In 2005, Congress passed the Protection of Lawful Commerce in Arms Act, which restricts lawsuits against gun sellers and makers by granting industrywide immunity from blame when one of their products is used in a crime. Lawmakers behind the measure cited a need to foil what they described as predatory and politically driven litigation.

The law does allow exceptions for sale and marketing practices that violate state or federal laws and instances of so-called negligent entrustment, in which a gun is carelessly given or sold to a person posing a high risk of misusing it. In the lawsuit, the families pushed to broaden the scope to include the manufacturer, Remington, which was named along with a wholesaler and a local retailer in the suit.

The lawsuit said that the companies were wrong to entrust an untrained civilian public with a weapon designed for maximizing fatalities on the battlefield. Lawyers pointed out advertising — with messages of combat dominance and hyper-masculinity — that resonated with disturbed young men who could be induced to use the weapon to commit violence.

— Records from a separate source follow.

| Crystal | Symmetry | System | Method | Remark | Result |
|---|---|---|---|---|---|
| reduced-density amorphous InGaZnO₄ (ρ = 4.75 g cm⁻³) | - | In atom (bonded to 6 O; 2.83 Å from the defect) at interstitial H (charge +1; as a hydroxyl; nearest metals Zn at 2.5 Å, In at 2.6 Å, Zn at 2.6 Å, In at 2.8 Å and In at 3.0 Å) | r2SCAN meta-GGA | such values missed their lab check, which had only other elements; a learned potential made the glass | quadrupole coupling constant C_Q of ¹¹⁵In 131 MHz; electric-field-gradient (EFG) asymmetry η 0.47 |
| gaseous Si(nPr)4 | - | - | PBE0-D3(BJ) | - | dipole moment of the molecule, μ 0.00 D; E_HOMO -7.63 eV; calculated energy difference between the LUMO and the HOMO 7.41 eV; ZPE 989.4 kJ/mol; standard entropy S° at 298 K 581 J/(mol K); ω of the strongest IR band (harmonic) 3113 cm⁻¹ |
| 4H-SiC | P63mc | interstitial Si, 4H polytype, charge +3, spin 1/2, about C3v symmetry | HSE06 hybrid DFT | this charge is never the stable one | total net spin on carbon atoms 0.40 electrons; total net spin on silicon atoms 0.60 electrons |
| gas-phase dissociative electron attachment e⁻ + Ge(NMe2)3 → Ge(NMe2)2⁻ + NMe2 | - | - | ωB97M-V//ωB97X-D3(BJ) | not checked against measurements | thermochemical onset at 0 K 0.97 eV |
| third transition state in the aqueous cleavage of the Si-O bond of Si(OH)2F-OH by HF2⁻ | - | 3 further explicit waters, etchant at 1 mol/L, associative path; at this point: Si-O breaks | ωB97M-V/SMD//B3LYP-D4 | - | WBI of the Si–O bond to the leaving group 0.26; central Si atomic charge (IAO) 1.99 e; IAO partial charge of the leaving oxygen atom -0.75 e |
| boron at the coincidence-lattice interface of rhodium (111) with the (0001) face of β-phase Si₃N₄ | - | one solute atom per 1.56 nm², matched at 25:3 surface cells, rotated by 30°, Si3N4 strained by 2% and 2% | RPBE | the same calculation in r2SCAN missed its lab check; an idealized interface, with no sites tried inside the Si3N4; includes a transfer of charge that parted faces wouldn't have | free-surface minus interface segregation energy per solute atom (Rice-Wang, negative = embrittling), with the solute on the Si₃N₄ fracture surface 0.93 eV |
| gaseous HfF2 | - | name: hafnium difluoride | ωB97M-V//ωB97X-D3(BJ) | not checked against measurements; the spin-orbit correction may lower a closed shell slightly too much | vertical ionization potential 8.05 eV; IE_ad 7.78 eV; E(neutral) − E(anion) with both at the neutral equilibrium geometry 0.65 eV; adiabatic electron affinity (AEA) 0.79 eV |
| hydroxylated monoclinic ZrO₂ (1̄11) surface with a bridging OH density of 4.5 nm⁻² | - | MoCl5 adsorbed on a full inhibitor layer of butylphosphonic acid (bound by BuPO3H2 + OH* → PC4H10O3* + H2O; 4.5 per nm²), less one molecule per cell,, 1.33 nm² cell | optB88-vdW//r2SCAN+rVV10 | not checked against measurements; the reference layer relaxed to a lower form | molecular E_ads, negative for exothermic adsorption -0.91 eV |
| amorphous Ta₄N₅ with one added Re atom | - | relaxed from the largest voids, mean over sites | r2SCAN meta-GGA | not checked against measurements; a learned potential made the glass; the glass settled further at some sites | dissolution energy relative to bulk Re 1.66 eV |
| bare, unpassivated (110) RuAl | - | surface Ru atom (bonded to 6 Al and 4 Ru, and to Cl of the adsorbate; 0.1 Å above the adsorbate-free surface's top heavy atom; one of 2 alike) beside intact adsorbed SiCl4, coverage 1.00 per nm² | PBEsol ΔSCF on r2SCAN+rVV10 geometries | its lab check passed, but had no case like this; at best metastable, as a reacted form is lower | Ru 3d5/2 relative binding energy (substrate line set to zero) 0.00 eV |
| H_i in a-In-Ga-Zn-O (In:Ga:Zn = 2:1:2) | - | 161-atom sample no. 4, Fermi level at the conduction band minimum, against ½H2 | DD-PBE0 | a learned potential made the glass; not checked against measurements | ΔEf(q = -1) at the lowest-energy site, with q = -1 limited to the hydride 0.49 eV |
| surface step Al(CH₃)₃Cl* + Rh(PF₃)₂* → Rh(CH₃)(PF₃)₂* + Al(CH₃)₂Cl* on the Al/Rh-terminated (110) face of RhAl | - | - | RPBE//rev-vdW-DF2 | a pose with a barely broken bond is lower; only an estimate, as no saddle converged; further bonds break past the saddle | ETS − EIS, with the reactants adsorbed separately as the initial state 1.51 eV |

“Remington may never have known Adam Lanza, but they had been courting him for years,” Mr. Koskoff, one of the lawyers representing the families, told the panel of judges during oral arguments in the case in 2017. The weapon used by Mr. Lanza had been legally purchased by his mother, Nancy Lanza, whom he also killed.

Lawyers representing the gun companies argued that the claims raised in the lawsuit were specifically the kind that law inoculated them against. In oral arguments, lawyers for the companies argued that the weapons were marketed as being used for home defense and target practice, and not to commit violence.

They said that agreeing with the families’ arguments would require amending the law or ignoring how it had been applied in the past.

James B. Vogts, a lawyer for Remington, said in court that the shooting “was a tragedy that cannot be forgotten.”

“But no matter how tragic,” he added, “no matter how much we wish those children and their teachers were not lost and those damages not suffered, the law needs to be applied dispassionately.”